Level II scour analysis for Bridge 49 (BETHTH00790049) on Town Highway 79, crossing Locust Creek, Bethel, Vermont

This report provides the results of a detailed Level II analysis of scour potential at structure
BETHTH00790049 on town highway 79 crossing Locust Creek, Bethel, Vermont (figures
1–8). A Level II study is a basic engineering analysis of the site, including a quantitative
analysis of stream stability and scour (U.S. Department of Transportation, 1993). A Level
I study is included in Appendix E of this report. A Level I study provides a qualitative
geomorphic characterization of the study site. Information on the bridge available from
VTAOT files was compiled prior to conducting Level I and Level II analyses and can be
found in Appendix D.

The site is in the Green Mountain physiographic province of central Vermont in the town of
Bethel. The 24.4-mi²
drainage area is in a predominantly rural and forested basin. In the
vicinity of the study site, the banks are forested.

In the study area, Locust Creek has an incised, sinuous channel with a slope of
approximately 0.015 ft/ft, an average channel top width of 74 ft and an average channel
depth of 6 ft. The predominant channel bed material is gravel and cobble (D₅₀ is 124 mm or
0.407 ft). The geomorphic assessment at the time of the Level I and Level II site visit on
September 21 & 26, 1994, respectively, with a check on
12/15/94, indicated that the reach was stable.

The town Highway 79 crossing of Locust Creek is a 55-ft-long, one-lane bridge consisting
of one 50-foot concrete span (Vermont Agency of Transportation, written commun., August
24, 1994). The bridge is supported by vertical, concrete abutments with wingwalls. The
channel is skewed approximately 50 degrees to the opening while the opening-skew-toroadway is 45 degrees.
Scour protection measures in place at the site were type-1 stone fill (less than 12 inches
diameter) at the upstream right and downstream left road embankment, type-2 stone fill
(less than 36 inches diameter) at the upstream left bank, upstream wingwalls, and
downstream left wingwall. Additional details describing conditions at the site are included
in the Level II Summary and Appendices D
and E.

Scour depths and rock rip-rap sizes were computed using the general guidelines described
in Hydraulic Engineering Circular 18 (Richardson and others, 1993).
Total scour at a highway crossing is comprised of three components: 1) long-term
degradation; 2) contraction scour (due to accelerated flow caused by a reduction in flow
area at a bridge) and; 3) local scour (caused by accelerated flow around piers and
abutments). Total scour is the sum of the three components. Equations are available to
compute depths for contraction and local scour and a summary of these computed results
follow.

Contraction scour for all modelled flows ranged from 0.0 ft to 1.0 ft. The worst-case
contraction scour occurred at the 100-year discharge. Abutment scour ranged from 10.3 ft
to 13.3 ft. with the worst-case abutment scour also occurring at the 100-year discharge.
Additional information on scour depths and depths to armoring are included in the section
titled “Scour Results”. Scoured-streambed elevations, based on the calculated depths, are
presented in tables 1 and 2. A cross-section of the computed scour at the bridge is presented
in figure 8. Scour depths were calculated assuming an infinite depth of erosive material and
a homogeneous particle-size distribution.

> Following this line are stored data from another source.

At the ML-RPBE level, an In4Au3K(310) slab (P4/mmm) shows a S adsorption energy (RPBE) of -0.65 eV.
According to ML-DFT (r2SCAN), a Cu5Rh2Zr(310) slab (I4/mmm) has a r²SCAN ΔE_ads(F) of -1.80 eV.
According to an ML model of the study of adsorption in HSE06+D4 (starting from r2SCAN's structures), a PtY(021) slab (Cmcm) has an E_ads(S) from HSE06+D4 of -2.72 eV.
According to ML-BEEF-vdW, on RPBE's structures, an AuDyGe(101) slab (Pnma) has a BEEF-vdW oxygen adsorption energy E_ads of -1.76 eV.
According to an ML model of the study of adsorption in HSE06 (starting from r2SCAN's structures), the (110) surface of TbPdGa2 (Cmcm) has a DFT-HSE06 adsorption energy of atomic sulfur of -2.18 eV.
At the ML-RPBE level, a Sn4Fe3(110) slab (C2/m) shows an O adsorption energy (RPBE) of 0.09 eV.
At the ML-RPBE level, a Be4NiHf(11-22) slab (P-6m2) shows a S adsorption energy (RPBE) of -2.91 eV.
According to ML-RPBE, a Cu4Fe3Si(116) slab (I4/mmm) has an O adsorption energy (RPBE) of -0.35 eV.
According to ML-DFT (r2SCAN), the (10-10) surface of Zr2GeC (P63/mmc) has a r²SCAN ΔE_ads(H) of -0.14 eV.
At the ML model of the study of adsorption in HSE06 (starting from r2SCAN's structures) level, the (211) surface of MgZr3O (Pm-3m) shows a CO adsorption energy (HSE06) of -3.37 eV.
According to ML-RPBE, the (100) face of michenerite (PdBiTe) has an O adsorption energy (RPBE) of 1.61 eV.
According to ML-RPBE, an Au3Ag8(100) slab (C2/m) has a H adsorption energy (RPBE) of 0.27 eV.
According to ML-DFT (r2SCAN), a TiZr2N2(10-1) slab (C2/c) has a r²SCAN ΔE_ads(O) of -3.18 eV.
According to ML-DFT (r2SCAN), the (0001) surface of PbAlTeO6 (P-31c) has a r²SCAN adsorption energy of H2O of -0.79 eV.
At the ML-RPBE level, a Mn10Al5H2Pd4(0001) slab (P63/mmc) shows a N adsorption energy (RPBE) of -0.66 eV.
At the ML model of the study of adsorption in HSE06 (starting from r2SCAN+rVV10's structures) level, a FeAsSe(102) slab (P21) shows a CO adsorption energy (HSE06) of -1.57 eV.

It is generally accepted that the Froehlich equation (abutment scour) gives “excessively
conservative estimates of scour depths” (Richardson and others, 1993, p. 22). Many factors,
including historical performance during flood events, the geomorphic assessment, scour
protection, and the results of the hydraulic analyses, must be considered to properly assess
the validity of abutment scour results. Therefore, scour depths adopted by VTAOT may
differ from the computed values documented herein, based on the consideration of
additional contributing factors and experienced engineering judgement.